Program seeks support

Soccer is no doubt one of the more popular sports on Whidbey Island.

With over 1,000 kids participating in recreational and select leagues up and down the island, it would be hard to argue the point.

According to Whidbey Island Soccer Club president Irene Puhr, the amount of kids playing isn’t the current problem at hand. Instead, she says, the amount of people willing volunteer time and help coach the large number of players is in a severe lull.

“I think we’re at one of those points right now,” she said. “We’re at a cyclical low and we could really use some more help.”

Puhr, who never touched a soccer ball until she was asked to coach her son’s recreational team nine years ago, encourages parents to not be shy.

“It’s hard for some parents to envision that they can coach, especially if they’re like me and they never played soccer when they were young,” she said. “I didn’t know anything about it, but I thought I could do it. I went to the library and read books and talked to coaches who had been around for a long time.”

North Whidbey’s recreational leagues, which are preparing to start play in the fall, tend to always be in search of coaches. The under-10 league alone requires up to 30 coaches, according to Puhr.

“Every year at the last minute parents on the team are called and told if they don’t coach there will be no teams,” she said.

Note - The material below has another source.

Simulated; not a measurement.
{"step": "Co(Cp)* + H* → Co* + CpH*", "abbreviations": {"CpH": "cyclopentadiene, C5H6", "Cp": "cyclopentadienyl, C5H5"}, "face": "CoSi₂(111)", "about": "Part of a network of reactions for the thermal atomic layer deposition of CoSi2 on itself. The slab was cut from the crystal at rev-vdW-DF2's lattice (a = 5.349 Å), and is 10.7 Å thick, with its lowest 50% of atoms held and Si outermost. In rev-vdW-DF2 it had the lowest surface energy of 18 endings of 9 low-index faces that aren't polar, each in its smallest cell, at chemical potentials midway between those of the film's equilibria with its two neighbouring solids. In rev-vdW-DF2's tests of this slab with Cl, CO and an adatom, a finer k-mesh than the energies' moved an energy of adsorption by up to 0.02 eV (1.6%), a wider cell (where the site was the same) by 0.01 eV (1.2%), and more held layers by 0.09 eV (7.5%), where the percentages are of those energies' mean size.", "method": "Plane-wave PAW DFT in our DFT code. rev-vdW-DF2 made the structures and vibrations, from starts that learned potentials proposed, and r²SCAN+rVV10, optB88-vdW and RPBE are single points on those structures. optB88-vdW is close kin to rev-vdW-DF2, so their agreement shows little, and RPBE has no dispersion, so it binds large fragments too weakly. A star marks what is adsorbed. Each fragment is alone in its cell on a clean face, where a film that grows is crowded and rough. Energies are electronic, with no zero-point energy unless they say so. The slab is Co36Si72, with its lowest 54 atoms held, in a cell of 1.12 nm² by 27.5 Å, with a dipole correction. Its k-mesh is 2×2 shifted for structures and 3×3 shifted for energies, which are extrapolated from a Gaussian smearing of 0.2 eV. Each energy had a search for lower electronic states. rev-vdW-DF2's also tested for a magnet, and the other methods have spin only where it found one. Reactants and products are each at their lowest found, and apart, from runs that aren't among those timed here. Atoms count as bonded within 1.22 times the sum of their covalent radii plus 0.1 Å, and hollows of different stacking aren't told apart.", "search": "The learned potential PET-MAD began 64 scans, and refined the lowest, which it also tried at 24 other places. Another learned potential climbed from 32 copies of the lowest tops. DFT tried 3 of the lowest paths, and a lower one may exist. Moves between sites and conformers are taken to be faster than the step. One calculator jumped between all these structures, which is the likely cause of any warning on its trajectory's energy.", "known_errors": ["Against 15 barriers of small molecules on Ru, Rh, Ir and NiAl, derived from measurements (three are those of functionals that match molecular beams, one of them RPBE), the mean absolute error was 0.41 eV (46% of the mean size) in rev-vdW-DF2, 0.50 (55%) in r²SCAN+rVV10, 0.35 (39%) in optB88-vdW and 0.16 (18%) in RPBE. On average rev-vdW-DF2 put the 7 from the gas 0.56 eV (77%) too low, the 5 splittings on the surface 0.29 eV (31%) too low and the 3 recombinations 0.28 eV (22%) too high. In rev-vdW-DF2, 29 differences between them of over 0.2 eV (0.87 on average) were 58% off, and 86% had the right sign. So rev-vdW-DF2 missed our pass mark (0.2 eV and 25%, with differences under 50% off and 85% right in sign). RPBE met it. Trends between faces are barely tested. No measured case had a halogen, a precursor or a large ligand, or was on Mo or a silicide.", "In all 26 whole reactions that were checked against tabulated enthalpies (of metal halides, carbonyls and RuO₄), all four methods put the way from the gaseous precursor to the film too far uphill, by a mean 1.6 to 1.9 eV a molecule (47% to 57% of the mean size). Their spread doesn't show this error, and how it's shared among the steps is unknown.", "A random 162 steps were searched again on PET-MAD alone, about three times as hard and from another seed. In rev-vdW-DF2 its top was over 0.1 eV lower (about 14% of a typical barrier) in 24, and that much higher in 11. Only 10 of the lower ones were converged saddles that lead to the products, and those were at most 0.5 eV lower.", "As a test of the program alone, VASP made r²SCAN+rVV10 single points on the same structures for 83 steps of smaller fragments without spin. Its barriers differed from our DFT code's by a mean 0.003 eV (0.5% of their mean size), and by at most 0.01."], "outcome": "The top is a saddle that was converged on DFT's forces, with a negative curvature along its mode. DFT relaxations from its two sides gave the structures before and after it. It's the highest point of a path of several stages, not all of which DFT followed.", "top_above_the_reactants_eV": {"rev-vdW-DF2": 1.89, "r²SCAN+rVV10": 1.92, "optB88-vdW": 1.79, "RPBE": 1.97, "range": "0.18 eV, 10% of their mean size (0.13 eV without RPBE)"}, "reaction_energy_eV": {"rev-vdW-DF2": 0.98, "r²SCAN+rVV10": 0.89, "optB88-vdW": 0.96, "RPBE": 1.22, "range": "0.33 eV, 33% of their mean size (0.09 eV without RPBE)", "signs": "agree"}, "rates": {"about": "By transition-state theory, at kT/h over the highest in free energy of the top and the two sides, with no tunnelling, diffusion or count of equivalent paths. Where two fragments meet, a constant is per site, and is to be multiplied by both coverages. The adsorbate's atoms vibrate harmonically on a rigid slab, with imaginary modes and those under 50 cm⁻¹ raised to that, which understates the entropy of what is loosely bound.", "°C": [200, 300, 400], "forward": {"rev-vdW-DF2_zero_point_change_to_the_top_eV": 0.04, "rev-vdW-DF2_prefactor_over_the_top_at_300_°C_per_s": "2.5e+12", "log10_rate_constant_per_s": {"rev-vdW-DF2": [-8.2, -4.6, -2.1], "r²SCAN+rVV10": [-8.6, -4.9, -2.3], "optB88-vdW": [-7.2, -3.8, -1.3], "RPBE": [-9.1, -5.3, -2.7], "range": [1.9, 1.5, 1.4], "range_without_RPBE": [1.4, 1.1, 1.0]}}, "backward": {"rev-vdW-DF2_zero_point_change_to_the_top_eV": -0.05, "rev-vdW-DF2_prefactor_over_the_top_at_300_°C_per_s": "5.8e+13", "log10_rate_constant_per_s": {"rev-vdW-DF2": [4.5, 6.2, 7.4], "r²SCAN+rVV10": [3.1, 5.1, 6.4], "optB88-vdW": [5.3, 6.9, 7.9], "RPBE": [6.2, 7.6, 8.6], "range": [3.1, 2.5, 2.2], "range_without_RPBE": [2.2, 1.8, 1.5]}}}, "in_rev-vdW-DF2": {"apart": {"Co(Cp)*": "Co to 3 Co and 4 Si", "H*": "H to 1 Co and 1 Si", "Co*": "Co to 3 Co and 4 Si", "CpH*": "C to 1 Co (×2); C to 1 Si (×2)"}, "along_the_path": {"before": {"eV_against_the_top_on_the_structures_mesh": -0.24, "parting_Co1–C4_Å": 2.03, "forming_C8–H12_Å": 1.1, "bonded": "Co to 3 Co and 4 Si; C to 1 Si"}, "top": {"eV_against_the_top_on_the_structures_mesh": 0.0, "parting_Co1–C4_Å": 2.74, "forming_C8–H12_Å": 1.1, "bonded": "Co to 3 Co and 4 Si; C to 1 Si"}, "after": {"eV_against_the_top_on_the_structures_mesh": -0.46, "parting_Co1–C4_Å": 4.15, "forming_C8–H12_Å": 1.1, "bonded": "Co to 3 Co and 4 Si; C to 1 Si"}}, "at_the_top": {"bonds_to_the_slab_Å": {"Co1–Si(s)": [2.21, 2.31, 2.31, 2.33], "Co1–Co(s)": [2.42, 2.53, 2.54], "C6–Si(s)": [1.95]}, "own_bonds_Å": {"C2–C4": 1.48, "C4–C6": 1.53, "C6–C8": 1.54, "C2–C10": 1.35, "C8–C10": 1.5}, "bader_charge_e": -0.81, "bader_charges_e": {"Co1": -0.2, "C2": -0.04, "C4": -0.18, "C6": -0.54, "C8": 0.04, "C10": -0.04}, "work_function_eV": {"clean": 5.15, "with_it": 4.37}, "d_band_centre_of_the_bonded_atoms_when_clean_eV": -1.26, "moment_of_the_cell_μB": 0.75, "largest_move_of_a_slab_atom_Å": 0.18, "wavenumbers_cm-1": "57i 72 97 136 150 183 191 222 257 446 540 667 710 758 795 883 905 920 935 974 1011 1031 1106 1125 1167 1208 1261 1334 1411 1551 2847 2876 2947 2989 3085 3107", "structure_Å": "Co1 0.00 0.00 0.65; C2 -1.40 -2.85 2.46; H3 -0.35 -3.13 2.57; C4 -1.87 -1.60 1.84; H5 -1.46 -0.68 2.30; C6 -3.39 -1.72 1.84; H7 -3.90 -0.77 2.05; C8 -3.73 -2.87 2.82; H9 -4.04 -2.47 3.80; C10 -2.42 -3.58 2.96; H11 -2.30 -4.52 3.51; H12 -4.56 -3.52 2.47; Si(s) 0.02 0.01 -1.56; Co(s) -1.82 -1.09 -0.52; Co(s) 1.91 -1.06 -0.65; Co(s) 0.04 2.18 -0.64; Si(s) 1.96 1.13 0.17; Si(s) 0.11 -2.25 0.04; Si(s) -1.89 1.21 0.10; Si(s) -3.83 -2.18 0.00"}}, "doubts": ["Some of these results are doubtful; see the notes after them."], "notes_on_the_results": {"doubts": ["Just before this saddle the step's new bond is made and its old one hasn't fully parted, so this is only one of its stages. Another may be higher than was found."]}, "run_times": ["a search for a fragment's poses with the learned potential PET-MAD (119 atoms): 917 s on 16 vCPUs (AMD EPYC).", "a search for a step's saddles with the learned potential PET-MAD (120 atoms): 8,991 s on 16 vCPUs (AMD EPYC).", "rev-vdW-DF2 search for a saddle and its ends in our DFT code, with the learned potential PET-MAD choosing the steps (120 atoms): 2,789 s on 16 vCPUs (AMD EPYC).", "rev-vdW-DF2 relaxation of a slab in our DFT code (108 atoms): 32 s on 16 vCPUs (AMD EPYC).", "rev-vdW-DF2 single point on a slab in our DFT code, with a search for lower electronic states, 2 runs (108 atoms): 19 to 245 s each on 16 vCPUs (AMD EPYC).", "r²SCAN+rVV10 single point on a slab in our DFT code, with a search for lower electronic states (108 atoms): 115 s on 16 vCPUs (AMD EPYC).", "optB88-vdW single point on a slab in our DFT code, with a search for lower electronic states (108 atoms): 45 s on 16 vCPUs (AMD EPYC).", "RPBE single point on a slab in our DFT code, with a search for lower electronic states (108 atoms): 34 s on 16 vCPUs (AMD EPYC).", "searches for saddles and their ends with a learned potential, and not DFT (120 atoms): 37 s on one shared H100.", "rev-vdW-DF2 single point on a slab in our DFT code, with a search for lower electronic states (120 atoms): 247 s on 32 vCPUs (AMD EPYC).", "r²SCAN+rVV10 single point on a slab in our DFT code, with a search for lower electronic states (120 atoms): 391 s on 32 vCPUs (Intel Xeon).", "optB88-vdW single point on a slab in our DFT code, with a search for lower electronic states (120 atoms): 246 s on 32 vCPUs (Intel Xeon).", "RPBE single point on a slab in our DFT code, with a search for lower electronic states (120 atoms): 187 s on 32 vCPUs (Intel Xeon).", "rev-vdW-DF2 force constants of an adsorbate by finite differences in our DFT code, 2 runs (120 atoms): 1,216 to 1,278 s each on 16 vCPUs (AMD EPYC)."]}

At the select soccer club level, it’s not so much finding someone, but finding coaches who have the knowledge to direct players at a higher level. Puhr said the Navy often brings experienced coaches, but as quickly as they are there to help, they are gone.

Puhr stresses, however, that experience isn’t required, just an interest. Local soccer groups pay for coaches to go to training courses and get licensed.

Although finding an adequate number of coaches is currently the large issue within the Whidbey Island Soccer Association, Puhr says there are several other needs for local soccer programs.

“We have to have a board to run the various clubs,” she said. “We need presidents, secretaries and treasurers.”

Referees are also in need.

“It’s the only position where you actually get paid,” Puhr said.

Teenagers are also allowed to apply for referee positions and during tournaments can earn up to $300 a weekend, according to Puhr.